Hacker News new | ask | show | jobs
by inetknght 300 days ago
tl;dr:

In a multi-threaded context, memory reads and writes can be reordered by hardware. It gets more complicated with shared cache. Imagine that you have core 1 writing to some address at (nearly) the same time that core 2 reads from that. Does core 2 read the old or the new? Especially if they don't share the same cache -- core 1 might "write" to a given address, but it only gets written to core 1's cache and then "scheduled" to be written out to main memory. Meanwhile, later core 2 tries to read that address, it's not in its cache, so it pulls from main memory before core 1's cache has flushed. As far as core 2 is concerned, the write happened after it read from the address even though physically the write finished in core 1 before core 2's read instruction might have even started.

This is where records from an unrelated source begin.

Calculated properties

1. monoclinic HNaO (space group P2₁/m), uniaxially strained by -3% along [100]: PBE mean electronic relative permittivity 2.335, long-wavelength refractive index (mean over directions) 1.528; vs experimental value: unstrained HNaO (orthorhombic, Cmcm): refractive index 1.457 (at 589 nm, least principal value)
2. CaLiP (space group P6̄2m): PBEsol (remark: doubtful) mean electronic relative permittivity 8.458
3. cubic BaO₃Zr (space group Pm3̄m), biaxially strained by +1% in the (110) plane: PBEsol mean electronic relative permittivity 4.946, long-wavelength refractive index (mean over directions) 2.224; vs experimental value: unstrained BaO3Zr (Pm-3m): electronic permittivity 4
4. FH₄N (space group P6₃mc): PBE+D4 mean electronic relative permittivity 1.783, long-wavelength refractive index (mean over directions) 1.335, birefringence (extraordinary less ordinary index) 0.001; vs experimental value: refractive index 1.315 (solid, at 589 nm)
5. C₂HfSi (space group P6₃mc), ε_biax = +1.6% in the (0001) plane, all other strains zero: r²SCAN mean electronic relative permittivity 10.67
6. ClNa (space group P6₃/mmc), initial space group P6̄2m: PBE mean electronic relative permittivity 2.471, long-wavelength refractive index (mean over directions) 1.572, birefringence (extraordinary less ordinary index) 0.019; vs experimental value: ClNa (cubic, Fm-3m): electronic permittivity 2.25; ClNa (rocksalt, Fm-3m): refractive index 1.544 (white light)
7. Cd₃S₂Se₂Zn (space group Cmm2): PBEsol (remark: doubtful) mean electronic relative permittivity 7.152, long-wavelength refractive index (mean over directions) 2.674
8. GaGeO₇ScSi (space group P1): r2SCAN+D3(BJ)-ATM mean electronic relative permittivity 3.446, long-wavelength refractive index (mean over directions) 1.856
9. 4H-ZnSe (space group P63mc), +3.6% biaxial strain in the (0001) plane, other dimensions held: PBEsol (remark: doubtful) mean electronic relative permittivity 7.686, long-wavelength refractive index (mean over directions) 2.772; vs experimental value: unstrained ZnSe (F-43m): electronic permittivity 5.7; unstrained ZnSe (zincblende, F-43m): refractive index 2.43 (at 1400 nm, 300 K)
10. corundum-type In2O3 (space group R-3c), +2% biaxial strain in the (0001) plane: PBE (remark: doubtful) mean electronic relative permittivity 5.613, long-wavelength refractive index (mean over directions) 2.369; vs experimental value: unstrained In2O3 (Ia-3): electronic permittivity 3.95, refractive index 1.95 (at 1250 nm)
11. rutile O₂Sn (space group P4₂/mnm): PBEsol (remark: doubtful) mean electronic relative permittivity 4.584, long-wavelength refractive index (mean over directions) 2.141; vs experimental value: electronic permittivity 4 (rutile), refractive index 2 (at 589 nm)
12. Janus SSeSn, ε_biax = +2.4% in the (0001) plane, all other strains zero: r2SCAN+D3(BJ) (remark: doubtful) mean electronic relative permittivity 8.854
13. alpha-BeO, biaxially strained by +1.2% in the (0001) plane: PBEsol mean electronic relative permittivity 3.127; vs experimental value: unstrained BeO (wurtzite, P63mc): electronic permittivity 3
14. Al₂AsGa₂P₃ (space group Pm), biaxially strained by +2.4% in the (100) plane: PBEsol (remark: doubtful) mean electronic relative permittivity 10.39, long-wavelength refractive index (mean over directions) 3.223
15. Cu2InGaO4 (space group P-3m1): PBEsol (remark: doubtful) mean electronic relative permittivity 5.723, long-wavelength refractive index (mean over directions) 2.392
16. BiN₃Sc₂ (space group Immm): PBE (remark: doubtful) mean electronic relative permittivity 13.80
17. BAlN2 (space group P3m1): r²SCAN mean electronic relative permittivity 4.553, long-wavelength refractive index (mean over directions) 2.134, birefringence (extraordinary less ordinary index) -0.007
18. Pb4SSe3 (space group P-6m2): r²SCAN mean electronic relative permittivity 9.516, long-wavelength refractive index (mean over directions) 3.085
19. ordered ZnSe₀.₅Te₀.₅ (space group P3m1): PBEsol+U (remark: doubtful) mean electronic relative permittivity 7.586, long-wavelength refractive index (mean over directions) 2.754
20. rock-salt ClLi (space group Fm3̄m), biaxially strained by +2% in the (111) plane: PBEsol mean electronic relative permittivity 3.043, long-wavelength refractive index (mean over directions) 1.744, birefringence (extraordinary less ordinary index) -0.003, lowest optical phonon at the zone centre (negative if imaginary) 185.6 cm⁻¹; vs experimental value: unstrained ClLi (Fm-3m): electronic permittivity 2.78, refractive index 1.662 (at 589.3 nm, immersion method)
21. wurtzite AlSb: PBE (remark: doubtful) mean electronic relative permittivity 11.74; vs experimental value: AlSb (F-43m): electronic permittivity 10.3 (286 K)
22. ordered Cd₀.₅Zn₀.₅S (space group P3m1), biaxially strained by +1.5% in the (0001) plane: PBE (remark: doubtful) mean electronic relative permittivity 6.099, long-wavelength refractive index (mean over directions) 2.470
23. B2 ClRb, biaxially strained by +1% in the (110) plane: PBE mean electronic relative permittivity 2.681; vs experimental value: unstrained ClRb (phase not stated): electronic permittivity 2.2 (at 5 K or lower)
24. ordered W₀.₅Mo₀.₅O₃ (space group Amm2), external pressure of 6 GPa: PBE mean electronic relative permittivity 6.094, long-wavelength refractive index (mean over directions) 2.469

A memory barrier tells the hardware to ensure that reads-before is also "happens-before" (or after) a given writen to the same address. It's often (but not always) a cache and memory synchronization across cores.

I found Fedora Pikus's cppcon 2017 presentation [1] to be informative, and Michael Wong's 2015 presentation [0] filled in some of the gaps.

C++, being a generic language for many hardware implementations, provides a lot more detailed concepts for memory ordering [2], which is important for hardwares that have more granularity in barrier types that what most people are used to with x86-derived memory models.

[0]: https://www.youtube.com/watch?v=DS2m7T6NKZQ

[1]: https://www.youtube.com/watch?v=ZQFzMfHIxng

[2]: https://en.cppreference.com/w/cpp/atomic/memory_order.html

1 comments

Than you.